Schema Validator

The Schema Validator Component ensures incoming data adheres to defined validation rules, such as data types, value ranges, and nullability. It helps enforce data quality and consistency across pipelines by separating valid records from invalid ones.

The component produces two outputs:

  • Valid Records Event – Passes schema-validated records successfully.

  • Bad Records Event – Captures rejected records with error details.

Key Capabilities

  • Validate flat JSON records against a schema file.

  • Enforce constraints such as data types, ranges, and nullability.

  • Handle schema drift scenarios with configurable validation modes.

  • Separate valid and invalid records for downstream processing.

  • Support for batch and real-time execution.

Note Schema Validator supports only flat JSON data. It does not validate nested JSON arrays/lists or objects.

Correct Example (Flat JSON):

{"Emp_id": 248, "Age": 20, "City": "Mumbai", "Dept": "Data_Science"}

Incorrect Example (Nested JSON):

{"Id": 248, "Name": "Smith", "Marks": [80,85,70,90,91], "Dept": {"dept_id":20,"dept_name":"data_science"}}

Configuration Overview

All Schema Validator configurations are organized into:

  • Basic Information

  • Meta Information

  • Resource Configuration

Steps to Configure the Schema Validator

  1. Drag and drop the Schema Validator Component into the Pipeline workflow canvas.

  2. Connect it to the required input and output events.

  3. Select the component to configure its properties in the tabs below.

Basic Information Tab

  • Invocation Type

    • Real-Time – Keeps the component active continuously, ready to consume data at any time.

    • Batch – Requires a trigger from the previous event; shuts down after processing is complete.

  • Batch Size

    • Maximum number of records processed in one cycle.

    • Useful for controlling load when processing large record sizes.

  • Failover Event

    • Defines where data is routed if the component fails.

    • Includes failure cause and timestamp in the event.

  • Intelligent Scaling

    • Auto-scales instances based on traffic volume.

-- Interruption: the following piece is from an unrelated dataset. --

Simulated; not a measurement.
{"material": "amorphous Zr₀.₈P₀.₂O₁.₂₈N₀.₅₅ on GaN", "family": "amorphous insulators on GaN and silicon carbide", "design": {"channel": "GaN", "host": "Zr", "guest": "P", "share": 0.2, "nitrogen": 0.3}, "what": "one periodic stack of amorphous Zr₀.₈P₀.₂O₁.₂₈N₀.₅₅ and GaN(0001), with two interfaces", "formula": "Ga120Zr32H18N144O57P8", "method": "Quenched from the melt with the learned potential PET-MAD, and partly relaxed in r²SCAN with the channel's inner planes held. The barriers use this stack's line-up, HSE06 edges for the channel, and dielectric-dependent PBE0 edges for the vibrating glass. The channel is two mirrored halves, whose backs are capped with hydrogen and face each other across a gap.", "check_against_measurements": {"summary": "Barriers for holes were compared with 18 photoemission values from three groups, mostly of simple oxides on GaN. A change of insulator within one group's values was 0.63 eV off, against 1.03 eV for predicting no change, but among the metal oxides alone it was hardly better than predicting no change. Barriers for electrons failed the same check (1.6 eV off, no better than no change), and oxynitrides, the interface's own dipole and the other properties are unchecked.", "properties": {"barrier for holes": {"bar": "missed, with an error in a change of 0.63 eV, where 0.5 was allowed and predicting no change gives 1.03", "least_change_taken_as_resolved": "0.65 eV"}}, "failed": {"barrier for electrons": "an error in a change of 1.63 eV, against a bar of 0.50 and 1.60 for predicting no change"}}, "known_limit": "Against 12 measured cases on GaN and SiC, ten of this method's conduction edges were within about 0.8 eV, as often high as low. MgO's was about 3 eV too low, and that of an oxide of Al and Ti 1.5 eV too high. So a change in the barrier for electrons between insulators was no better than predicting none.", "caveats": ["By our own rule, a cell is partly crystallised if its cations' strongest Bragg peak is over half a perfect crystal's. Glassy ones have 0.15 to 0.4 of it, and some lie between.", "The hybrid's gaps of these glasses can miss those of real films by about 2 eV either way. Silica's is 9.9 eV against a measured 8.9 (Afanas'ev and Stesmans, 2000), and MgO's barriers on GaN are 2.3 eV for holes and 0.1 for electrons, against a measured 1.2 and 2.8 (Supardan and colleagues, 2019)."], "against_photoemission": "This very pair wasn't compared. In the check's ZrO₂ on GaN, the insulator's conduction edge over the channel's valence edge is 0.32 eV below one group's measured value, and the barrier for holes is 0.75 eV above one group's measured value. Nitrogen moves the valence edge, and this design may miss by another amount.", "quench_ps": 13.8, "partly_crystallised": false, "strongest_bragg_peak_of_the_cations": 0.275, "barriers_ev": {"electrons": 1.25, "holes": 0.031}, "r2scan_gap_at_one_k_point_ev": 1.868, "largest_force_left_ev_angstrom": 0.038, "structure_from_learned_potential": {"lattice_angstrom": [[9.567, 5.524, 0.0], [-9.567, 5.524, 0.0], [0.0, 0.0, 45.111]], "sites_fractional": [["Ga", 0.9926, 0.495, 0.6199], ["Ga", 0.1655, 0.834, 0.6209], ["Ga", 0.9981, 0.0015, 0.6171], ["Ga", 0.1652, 0.3342, 0.6235], ["Ga", 0.3214, 0.665, 0.6218], ["Ga", 0.332, 0.1637, 0.6203], ["Ga", 0.5013, 0.5048, 0.6201], ["Ga", 0.6646, 0.833, 0.6235], ["Ga", 0.5045, 0.0014, 0.6233], ["Ga", 0.6667, 0.3355, 0.6214], ["Ga", 0.8334, 0.6707, 0.6245], ["Ga", 0.8359, 0.1679, 0.6241], ["N", 0.1588, 0.6651, 0.6065], ["N", 0.336, 0.9992, 0.6076], ["N", 0.169, 0.1697, 0.6071], ["N", 0.3302, 0.5019, 0.6091], ["N", 0.494, 0.8296, 0.609], ["N", 0.4974, 0.3335, 0.6076], ["N", 0.6685, 0.6702, 0.6078], ["N", 0.8285, 0.999, 0.6071], ["N", 0.6698, 0.1691, 0.6088], ["N", 0.8284, 0.504, 0.607], ["N", 0.9992, 0.8338, 0.6075], ["N", 0.9999, 0.3308, 0.6073], ["Ga", 0.1656, 0.6664, 0.5638], ["Ga", 0.3341, 0.9997, 0.5643], ["Ga", 0.1677, 0.1681, 0.5639], ["Ga", 0.3322, 0.5, 0.5648], ["Ga", 0.4994, 0.8328, 0.5651], ["Ga", 0.5001, 0.3334, 0.5642], ["Ga", 0.6682, 0.668, 0.5647], ["Ga", 0.8315, 1.0, 0.5642], ["Ga", 0.6678, 0.1671, 0.565], ["Ga", 0.8324, 0.5011, 0.5643], ["Ga", 0.9994, 0.832, 0.5641], ["Ga", 0.9997, 0.3321, 0.5645], ["N", 0.0, 0.5, 0.5502], ["N", 0.1667, 0.8333, 0.5502], ["N", 0.0, 0.0, 0.5502], ["N", 0.1667, 0.3333, 0.5502], ["N", 0.3333, 0.6667, 0.5502], ["N", 0.3333, 0.1667, 0.5502], ["N", 0.5, 0.5, 0.5502], ["N", 0.6667, 0.8333, 0.5502], ["N", 0.5, 0.0, 0.5502], ["N", 0.6667, 0.3333, 0.5502], ["N", 0.8333, 0.6667, 0.5502], ["N", 0.8333, 0.1667, 0.5502], ["Ga", 0.0, 0.5, 0.5068], ["Ga", 0.1667, 0.8333, 0.5068], ["Ga", 0.0, 0.0, 0.5068], ["Ga", 0.1667, 0.3333, 0.5068], ["Ga", 0.3333, 0.6667, 0.5068], ["Ga", 0.3333, 0.1667, 0.5068], ["Ga", 0.5, 0.5, 0.5068], ["Ga", 0.6667, 0.8333, 0.5068], ["Ga", 0.5, 0.0, 0.5068], ["Ga", 0.6667, 0.3333, 0.5068], ["Ga", 0.8333, 0.6667, 0.5068], ["Ga", 0.8333, 0.1667, 0.5068], ["N", 0.1667, 0.6667, 0.4926], ["N", 0.3333, 1.0, 0.4926], ["N", 0.1667, 0.1667, 0.4926], ["N", 0.3333, 0.5, 0.4926], ["N", 0.5, 0.8333, 0.4926], ["N", 0.5, 0.3333, 0.4926], ["N", 0.6667, 0.6667, 0.4926], ["N", 0.8333, 1.0, 0.4926], ["N", 0.6667, 0.1667, 0.4926], ["N", 0.8333, 0.5, 0.4926], ["N", 0.0, 0.8333, 0.4926], ["N", 1.0, 0.3333, 0.4926], ["Ga", 0.1667, 0.6667, 0.4493], ["Ga", 0.3333, 1.0, 0.4493], ["Ga", 0.1667, 0.1667, 0.4493], ["Ga", 0.3333, 0.5, 0.4493], ["Ga", 0.5, 0.8333, 0.4493], ["Ga", 0.5, 0.3333, 0.4493], ["Ga", 0.6667, 0.6667, 0.4493], ["Ga", 0.8333, 1.0, 0.4493], ["Ga", 0.6667, 0.1667, 0.4493], ["Ga", 0.8333, 0.5, 0.4493], ["Ga", 0.0, 0.8333, 0.4493], ["Ga", 1.0, 0.3333, 0.4493], ["N", 0.0, 0.5, 0.4351], ["N", 0.1667, 0.8333, 0.4351], ["N", 0.0, 0.0, 0.4351], ["N", 0.1667, 0.3333, 0.4351], ["N", 0.3333, 0.6667, 0.4351], ["N", 0.3333, 0.1667, 0.4351], ["N", 0.5, 0.5, 0.4351], ["N", 0.6667, 0.8333, 0.4351], ["N", 0.5, 0.0, 0.4351], ["N", 0.6667, 0.3333, 0.4351], ["N", 0.8333, 0.6667, 0.4351], ["N", 0.8333, 0.1667, 0.4351], ["Ga", 0.0, 0.5, 0.3917], ["Ga", 0.1667, 0.8333, 0.3917], ["Ga", 0.0, 0.0, 0.3917], ["Ga", 0.1667, 0.3333, 0.3917], ["Ga", 0.3333, 0.6667, 0.3917], ["Ga", 0.3333, 0.1667, 0.3917], ["Ga", 0.5, 0.5, 0.3917], ["Ga", 0.6667, 0.8333, 0.3917], ["Ga", 0.5, 0.0, 0.3917], ["Ga", 0.6667, 0.3333, 0.3917], ["Ga", 0.8333, 0.6667, 0.3917], ["Ga", 0.8333, 0.1667, 0.3917], ["N", 0.1667, 0.6667, 0.3775], ["N", 0.3333, 1.0, 0.3775], ["N", 0.1667, 0.1667, 0.3775], ["N", 0.3333, 0.5, 0.3775], ["N", 0.5, 0.8333, 0.3775], ["N", 0.5, 0.3333, 0.3775], ["N", 0.6667, 0.6667, 0.3775], ["N", 0.8333, 1.0, 0.3775], ["N", 0.6667, 0.1667, 0.3775], ["N", 0.8333, 0.5, 0.3775], ["N", 0.0, 0.8333, 0.3775], ["N", 1.0, 0.3333, 0.3775], ["H", 0.3333, 1.0, 0.3549], ["H", 0.1667, 0.1667, 0.3549], ["H", 0.3333, 0.5, 0.3549], ["H", 0.5, 0.8333, 0.3549], ["H", 0.6667, 0.6667, 0.3549], ["H", 0.6667, 0.1667, 0.3549], ["H", 0.8333, 0.5, 0.3549], ["H", 0.0, 0.8333, 0.3549], ["H", 1.0, 0.3333, 0.3549], ["Ga", 0.0005, 0.5031, 0.0007], ["Ga", 0.1647, 0.8351, 0.0022], ["Ga", 0.9943, 0.9934, 0.9969], ["Ga", 0.1672, 0.3327, 0.0074], ["Ga", 0.3314, 0.6678, 0.9993], ["Ga", 0.3326, 0.167, 0.0], ["Ga", 0.4979, 0.4982, 0.9985], ["Ga", 0.6675, 0.8284, 0.0006], ["Ga", 0.5031, 0.998, 0.0004], ["Ga", 0.6625, 0.3317, 0.9999], ["Ga", 0.833, 0.6624, 0.9976], ["Ga", 0.8311, 0.1623, 0.0028], ["N", 0.1666, 0.6682, 0.0149], ["N", 0.3368, 0.0017, 0.0136], ["N", 0.1615, 0.1614, 0.0134], ["N", 0.3323, 0.5011, 0.0147], ["N", 0.4999, 0.8308, 0.0147], ["N", 0.4969, 0.3325, 0.0143], ["N", 0.6662, 0.6618, 0.0136], ["N", 0.8346, 0.9963, 0.0149], ["N", 0.6657, 0.1673, 0.0146], ["N", 0.8309, 0.4958, 0.0143], ["N", 0.996, 0.8318, 0.0139], ["N", 0.9989, 0.333, 0.0137], ["Ga", 0.1672, 0.667, 0.0579], ["Ga", 0.3345,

    • Reduces processing load by scaling up during high data traffic.

Meta Information Tab

  • Schema File Name – Name of the uploaded schema file.

  • Choose File – Upload schema file (JSON format).

  • View Schema – Inspect the uploaded schema.

  • Remove File – Delete the uploaded schema file.

Mode

Two schema validation modes are available:

  • Strict

    • Prevents unexpected schema behavior.

    • Throws exceptions or logs warnings when rules are violated.

    • Invalid records are sent to the Bad Records Event.

  • Allow Schema Drift

    • Tolerates slight schema changes in source data.

    • Supports scenarios where metadata (fields, columns, or types) changes dynamically.

Bad Records Event

  • Automatically mapped to the second node of the Schema Validator component.

  • Captures rejected records with details on why validation failed.

Usage Notes

  • The Copy/Paste option is disabled for this component. Create new instances manually if needed.

  • Future Plan – Support for nested JSON data validation.

Example Use Cases

  • Validate incoming employee records to ensure numeric IDs and non-null department fields.

  • Enforce date formats and ranges in transaction datasets.

  • Route invalid records to a bad records event for remediation workflows.

  • Handle schema drift in log files where fields may appear or disappear over time.